The cynic's summary:

  • Job growth: cut in half from May's 129k

  • Government hiring: 8k, down from 32k. Even Uncle Sam is on a hiring freeze

  • Wages: +3.5% year over year, still outrunning nothing in your grocery cart

  • Jobless claims: 215k, calm as ever. Nobody's fired. Nobody's hired. Everybody's frozen

Markets read all that and heard one word: rate cuts. Weak enough to ease, not weak enough to panic. The worst-is-better trade lives.

2. Tesla brought a dud to the fireworks show

Tesla reported 480,126 Q2 deliveries this week. The market's response Thursday: down 7.5% to $393.45, on nearly double normal volume.

That's a $1.5 trillion company trading at roughly 197x forward earnings. At that price, deliveries can't just be fine. They have to be fireworks.

They were fine.

Translation: when you're priced for the grand finale, "fine" is a fire hazard.

3. The AI chip trade took a gut check

The memory-and-silicon complex that carried the whole first half got sold, hard:

  • Micron: -5.5% to $975.56. After an 800% run in a year, someone finally took profits

  • AMD: -4.3%

  • Broadcom: -2.4%

  • Nvidia: -1.4%

  • Sandisk: dumped with the rest of the AI storage crowd

Remember: the Mag 7 spent H1 underperforming while semis doubled.

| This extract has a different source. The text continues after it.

Estimates from a network trained on simulations for possibly hypothetical materials (not simulated directly).

When orthorhombic BaO₄TlV (space group Pnma) is calculated with ML-r2SCAN (remark: without LO-TO splitting), the highest phonon wavenumber at q = 0 (without LO–TO splitting) is 876 1/cm.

Microsoft is down 23% this year. The market's AI conviction didn't die on Thursday. It just moved its stop-losses up.

Think about that: the "safe" AI giants lagged all year, and now the hot stuff wobbles too.

4. Apple is suddenly the safety trade

While chips burned, Apple ripped 4.8% to $308.63 on 72 million shares. The Dow rose 1%. Gold jumped 2%.

Gold and Apple rallying on the same day is not a coincidence. It's the same trade: park money in the thing that won't blow up over the long weekend.

A $4 trillion-ish phone company is now a defensive asset. Your grandfather had utilities. You have AirPods.

Thursday, in one picture.

What to Watch Today

Nothing. Beautiful, glorious nothing.

  • US stock markets: CLOSED (July 4th, observed)

  • Bond market: CLOSED

  • Your grill: open at 11

Thursday's tape, in one backyard.

What to watch on Monday instead

  • ISM Services PMI, 9:00 AM CT. Forecast 54.0, prior 54.5. Services are the whole economy now; a soft print stacks on the jobs miss, and the cut-chorus gets loud. Watch prices paid (est. 69.0, from 71.3) for the inflation half of the story

  • Positioning. CFTC data shows speculators net SHORT S&P futures (-35.4k contracts). Everyone leaning the same way into a thin post-holiday session is how squeezes are born

  • Earnings: crickets until Wednesday. Then Levi's (est. $0.24) tells you if the consumer still buys jeans, and Helen of Troy (est. -$0.13) tells you if they still buy everything else

  • Mortgage rates quietly slid to 6.43%. The housing market would like to feel something again

The one thing that could ruin everyone's day

Monday's session is the first chance for the bond market to fully vote on that jobs report, with half of Wall Street still at the beach. Thin liquidity plus crowded shorts plus a fresh rate-cut narrative means the first move Monday will be fast, and probably rude, in one direction or the other.

Enjoy the hot dogs. Keep one eye on futures Sunday night.

See you Monday.

The market spent Thursday pricing in a weaker America, then took a day off to celebrate its birthday.

Fewer people working, Apple at the podium, and gold quietly pocketing the show. Light the grill.

Not financial advice. We are long on hot dogs, short on his own ability to look away from futures on a holiday weekend.